_What to produce_
List every date in the text about the Sharma partition suit, heading included, in order of appearance and in the form the text uses.

_Text passage_
====
Vineeta Sharma vs Rakesh Sharma And Ors. on 29 October, 2013
Author: M. L. Mehta

1. The plaintiff has filed this suit for partition against her brothers and mother in respect of built up premises A-53, South Extension, Part II, New Delhi.
2. The undisputed facts are that the suit premises was purchased and built up by the plaintiff's father, wherein he along with his family stayed for some time and also let out a portion thereof to the tenants. He died on 11.12.1999, leaving behind the plaintiff and three sons namely the defendants No. 1, 2, Dr. Shailendra Sharma (since deceased) and wife (defendant No. 3). Dr. Shailendra Sharma also expired on 01.07.2001. The plaintiff's case is that since her father andbrother died intestate, she is entitled to one-fourth share in the suit premises. She states that she is also in possession of the suit premises as some of her goods/movable assets are lying there and that, whenever she visits her paternal home, she stayed there in the suit premises. She states that on 21.07.2001, it was orally decided with the defendants No. 1 and 2 that the suit premises will be divided by metes and bounds and that in case, it could not be divided, she would be given the entire Barasati floor with roof rights as towards her one-fourth share. She alleges that the defendants No. 1 and 2 had been avoiding to give her due share and thus, she got issued a notice dated 17.10.2001, calling upon them to partition the suit premises, and which notice was replied by them on 13.11.2001, alleging that the suit premises was HUF property and the father had executed a Will in their favour; but the said Will was not traceable now. The plaintiff avers that the suit premises were never treated as HUF property and no Will was ever executed by their father. She has valued the suit premises at Rs. 40 lakhs and states that as she is in possession thereof, the court fee of Rs. 19.50 only was payable for the relief of partition.
====
_Provided data_

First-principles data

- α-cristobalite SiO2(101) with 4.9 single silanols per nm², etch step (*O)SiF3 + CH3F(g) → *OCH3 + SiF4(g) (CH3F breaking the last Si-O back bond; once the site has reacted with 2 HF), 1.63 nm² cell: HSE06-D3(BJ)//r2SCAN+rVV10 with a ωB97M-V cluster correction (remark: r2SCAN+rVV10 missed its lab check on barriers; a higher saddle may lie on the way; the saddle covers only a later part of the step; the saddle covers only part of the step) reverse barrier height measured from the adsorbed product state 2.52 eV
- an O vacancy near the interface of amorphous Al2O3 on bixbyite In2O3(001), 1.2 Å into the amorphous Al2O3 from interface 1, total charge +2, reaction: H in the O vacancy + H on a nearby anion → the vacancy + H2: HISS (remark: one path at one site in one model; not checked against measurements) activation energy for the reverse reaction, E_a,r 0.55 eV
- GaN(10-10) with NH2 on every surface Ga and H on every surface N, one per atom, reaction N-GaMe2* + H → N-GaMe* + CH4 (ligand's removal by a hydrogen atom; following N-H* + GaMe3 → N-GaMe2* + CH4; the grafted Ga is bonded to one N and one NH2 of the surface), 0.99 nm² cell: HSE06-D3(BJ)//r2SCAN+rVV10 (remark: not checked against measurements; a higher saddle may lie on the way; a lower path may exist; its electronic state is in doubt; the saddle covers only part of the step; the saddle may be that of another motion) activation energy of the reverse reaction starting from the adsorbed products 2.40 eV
====
_Answer_
- 29 October, 2013
- 11.12.1999
- 01.07.2001
- 21.07.2001
- 17.10.2001
- 13.11.2001